I am a 27-year-old man and I have been married for the last six months. Things are smooth but somewhere I feel, we are not getting to know each other well. How do you think can we get to know more about each other? — PI
The Romance writer Arvind B.C. Subramannim, wrote a book called, ‘The Code of Arvind’. Although 90% of the book is about calisthenics, and indoor plumbing, one chapter speaks of, how to get close to you partner. Arvind, recommends three options. (a) Shave together. A couple who shaves together, stays together. Of course this means any daily activity, of which shaving topped his list, (b) Go on short holidays. 3 day holidays, just the couple was great way to bond. It’s a happier environment and as long as you don’t exceed 5 days, there shouldn’t be too much squabbling, and (c) Take up one of her pastimes. For instance, if she likes crochet, you can learn it too. If you can factor in all three points. You, like Arvind, will lead a very happy life. Also, please note, Arvind himself never, ever, got married.

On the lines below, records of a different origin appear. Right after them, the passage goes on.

Properties predicted by machine learning for materials that may not exist.

## tetragonal WCoNi2 [I4/mmm, #139]
ML-DFT-r2SCAN results
daylight through a 10 nm film: 10.5 %

## orthorhombic BaHfSe3 [Pnma, #62]
ML-DFT-r2SCAN results
elastic constant (C33): 88 GPa

## Sc2InN3 [C2/m]
ML-DFT-r2SCAN results
cohesive energy: 5.54 eV/atom

## hexagonal BiInO3 [P63cm, #185]
ML-DFT-r2SCAN results
elastic constant (C11): 163 GPa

Formula & Symmetry & Method & Efficiency of an ideal solar cell 0.5 μm thick by direct absorption [%] \\
\hline
monoclinic Y$_2$ZrGeTe$_6$ & P2 & ML-r2SCAN+rVV10 shifted to the HSE06 gap & 22.0 \\
monoclinic Cs$_3$TaSnCl$_2$F$_{10}$ & C2/m & ML-r2SCAN+rVV10 shifted to the HSE06 gap & 0.1 \\
rhombohedral Ca$_3$Sn$_2$Ge$_3$Br$_{16}$ & R$\bar{3}$m & ML-r2SCAN shifted to the HSE06 gap+SOC & 7.0 \\
tetragonal AuInBr$_4$ & I$\bar{4}$ & ML-r2SCAN+rVV10 shifted to the HSE06 gap & 15.0 \\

I am a 29-year-old woman and I am dating a guy for the last two years. I want to take things to the next level, but I am tired of waiting for him to ask me out. Do you think it is okay to pop the question myself, or should I just ask him to ask me out? — TK
TK, I got 92% in English, 67% in Hindi, and passed Marathi. However, in college I did fail in Russian. So, I ask you TK, is your question in Russian? You see, I can’t understand it. You first say, you were dating him for two years. But you are also waiting for him to ask you out? If you are dating him, how can he not have asked you out? So, I’ll have to answer some made up questions. And my answers are (a) Yes, (b) No, (c) 23, (d) No idea. Now that that’s done, I will say this, it appears you are waiting for him to propose? If so, why be so sexcist? If you like him, and he likes you, then why can’t you simply propose to him? What’s the big deal? Its 2019. Our problems, are potholes and water logging. Proposals are easier.